Expert Tasks Journalists On Digital Skills

By Obiabin Onukwugha

A digital expert, Paul Chimodo, has tasked journalists, especially veterans on the need for them to scale up their digital skills in order to remain relevant and meet their career goals.

Chinmodo noted that ego has prevented most veteran journalists from upscaling their digital skills and are stuck in old fashion media practice.

He said the development has starved such journalists from reaching their full potentials and becoming visible in the present media era.

Chimodo spoke at a one-day capacity building workshop on ‘Maximising New Media Platforms’ organised by Step-up for Women In Journalism Initiative (SWIJ), with support from Wole Soyinka Centre for Investigative Journalism (WSCIJ) and the Nigerian Union of Journalists, Rivers State Chapter, in Port Harcourt, the Rivers State capital at the weekend.

Chimodo, highlighted the importance of digital tools in today’s journalism practice, while emphasising the need for training and retraining to meet up with current demands of the job.

He posited that most challenges faced by journalists are self-inflicted as they have failed to update themselves on current digital tools.

He also emphasised the need for journalists to identify the social media tools that aligns with their line of job and build presence on it so as to gain from opportunities that abound from such tools.

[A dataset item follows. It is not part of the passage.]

DFT results

M06-SX gives Mo2WSe6 (Cm) (at 0.5 GPa) a calculated electronic band gap of 1.63 eV. HISS predicts that WTlOI$_{4}$ (C2/m, monoclinic) has a calculated electronic band gap of 0.00 eV. GW (G0W0 from r²SCAN) gives barium carbodiimide (BaCN$_{2}$) (R$\bar{3}$m, rhombohedral) (biaxially strained by +1% in the (0001) plane) a calculated electronic band gap of 4.58 eV. As measured, Ba (bcc, Im-3m) has a band gap of 0 eV (a metal, no gap). HSE06 hybrid DFT gives hcp Ba (P63/mmc) (started as Cmcm) a calculated electronic band gap of 0.00 eV. HSE06 hybrid DFT predicts that Cu2CdSnTe4 (I-42m) (+1.6% uniaxial strain along [001]) has a calculated electronic band gap of 0.71 eV. DFT (PBEsol) predicts that TaPt$_{5}$ (Cmmm, orthorhombic) has a calculated electronic band gap of 0.00 eV. HSE06 hybrid DFT gives ordered ZrMoAl$_{0.75}$Ga$_{0.25}$ (Amm2, orthorhombic) (under biaxial strain of +2.4% in the (001) plane, other dimensions fixed) a calculated electronic band gap of 0.00 eV. mBJ predicts that ZrRu$_{2}$Si (Fm$\bar{3}$m, cubic) ([001] axis strained uniaxially by -2%) (remark: doubtful: the gap is so narrow that the bands may be crossed or inverted) has a calculated electronic band gap of 0.11 eV. HSE06 hybrid DFT gives Sc$_{2}$Mn$_{3}$Fe (R$\bar{3}$m, rhombohedral) a calculated electronic band gap of 0.00 eV. r²SCAN+rVV10 predicts that TaTi$_{2}$Co$_{9}$ (P$\bar{3}$m1, trigonal) has a calculated electronic band gap of 0.00 eV. AM05 gives ScTiW$_{4}$ (F$\bar{4}$3m, cubic) (fixed ScTiFe$_{4}$ cell) a calculated electronic band gap of 0.00 eV. HSE06 hybrid DFT gives MgInGaO4 (R3m) (-3% biaxial strain in the (0001) plane) a calculated electronic band gap of 3.96 eV. DFT (PBEsol) predicts that Na$_{4}$H$_{2}$O$_{2}$BrCl (Pm, monoclinic) has a calculated electronic band gap of 3.51 eV. HSE06 hybrid DFT predicts that Sc$_{4}$Al$_{2}$CN (P$\bar{3}$m1, trigonal) (fixed Sc$_{4}$Ga$_{2}$CN cell) has a calculated electronic band gap of 0.00 eV. DFT (PBEsol) gives Tl2BiOF5 (I4mm) (remark: doubtful: two programs disagree under PBEsol) a calculated electronic band gap of 1.67 eV. Experiment gives unstrained CdSe (zincblende, F-43m) a band gap of 1.7 eV (300 K). HSE06 hybrid DFT predicts that cubic cadmium(II) selenide (F$\bar{4}$3m, cubic) (-2.4% strain along [111], no Poisson relaxation) has a calculated electronic band gap of 1.49 eV. r2SCAN meta-GGA predicts that Hf2CoPdGe2 (P3m1) has a calculated electronic band gap of 0.00 eV. BEEF-vdW gives ScLaInSn (F$\bar{4}$3m, cubic) a calculated electronic band gap of 0.00 eV. HSE12s+SOC predicts that In7Sn2 (P-31m) has a calculated electronic band gap of 0.00 eV. DFT-LDA predicts that stannite-type copper zinc tin sulphide ([100] axis strained uniaxially by +2.25%) has a calculated electronic band gap of 0.00 eV. PBEsol0 gives CrAlS$_{3}$ (Cmc2$_{1}$, orthorhombic) a calculated electronic band gap of 2.70 eV. r²SCAN+D3(BJ) gives ordered WSe$_{1.25}$S$_{0.25}$Te$_{0.5}$ (P1, triclinic) a calculated electronic band gap of 1.01 eV. DD-RSH-CAM gives CaAg$_{2}$GeS$_{4}$ (I222, orthorhombic) ([100] axis strained uniaxially by +1.5%) a calculated electronic band gap of 1.69 eV. WC predicts that Pb$_{2}$AlTaO$_{6}$ (Fm$\bar{3}$m, cubic) has a calculated electronic band gap of 2.63 eV. HSEsol predicts that ScAgCd$_{2}$ (Fm$\bar{3}$m, cubic) (biaxially strained by +1.6% in the (111) plane) has a calculated electronic band gap of 0.00 eV. HSE06 hybrid DFT predicts that NbW$_{3}$VC$_{5}$ (P3m1, trigonal) has a calculated electronic band gap of 0.00 eV. PBEsol+DMFT predicts that Ca$_{2}$RuGaN (P4/mmm, tetragonal) has a calculated electronic band gap of 0.00 eV. B3LYP predicts that elemental bromine (Br) (R$\bar{3}$m, rhombohedral) has a calculated electronic band gap of 2.44 eV. r2SCAN meta-GGA predicts that LaPdCuGa (R3m, rhombohedral) has a calculated electronic band gap of 0.00 eV. AM05 predicts that ordered Ga$_{0.6}$Al$_{0.4}$As$_{0.6}$P$_{0.4}$ (Cm, monoclinic) (shear strain of +2.25% between the [001] and [010] directions) has a calculated electronic band gap of 1.27 eV. In the lab, Sr3NSb (Pm-3m) shows an optical gap of 1.15 eV (at an unstated temperature, by diffuse reflectance, on a powder). MS2 gives antiperovskite Sr3NSb (Pm-3m) (-2% biaxial strain in the (001) plane) a calculated electronic band gap of 0.28 eV. HSE06 hybrid DFT predicts that Mg$_{3}$Zn$_{3}$S$_{4}$Se$_{2}$ (P4mm, tetragonal) (fixed Mg$_{3}$Cd$_{3}$S$_{4}$Se$_{2}$ cell) has a calculated electronic band gap of 1.19 eV.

He said the globe now operates on Artificial Intelligence (AI), and any journalist who wants to remain relevant must upscale his/her digital skills.

He also pointed out that social media has made it easier for journalists to collaborate on stories with other journalists, photographers, and videographers.

He said collaborations can help journalists reach a wider audience, tell more complex stories, and provide a more comprehensive perspective on events.

He said: “Most journalists do not know how to maximise the new media platforms yet. Ego and pride is not allowing them to learn digital tools from the young generation. This is the major reason they are where they are and it’s not helping to build and improve professional competence in this new media era.

Chimodo listed some ways journalists can utilize digital tools to include; Live streaming, Facebook/Instagram stories, Twitter threads, Podcasts.

Earlier in her address, Team Lead for SWIJ, Ann Godwin, said the training is targeted at scaling up the digital skills of journalists, especially female reporters to enable them qgrow their professional competence and match with their international counterparts.

She said the era where journalists rely on their years of practise, experience and unnecessary competition for successful practice is gone.

“The workshop today is targeted to improve our skills. We are now in an intelligence generation. Considering the dynamic nature of the media industry today, you can agree with me that a lot is changing. It is no longer the way it used to be 10, 20 years back. There is a lot of new things happening and you need to scale up.

“We need to step up, to align and to flow and grow our career because if you are not uping your ante you will be left out,” she posited.

Highpoint of the workshop, was training on entrepreneurial skills by Dr. Ijeoma.Tubosia, a broadcast journalist and an entrepreneur.

Tubosia, who took participants through Turban hat making, emphasised the need for women journalists to learn skills and have multiple sources of income in order to meet up with the economic demands in the country.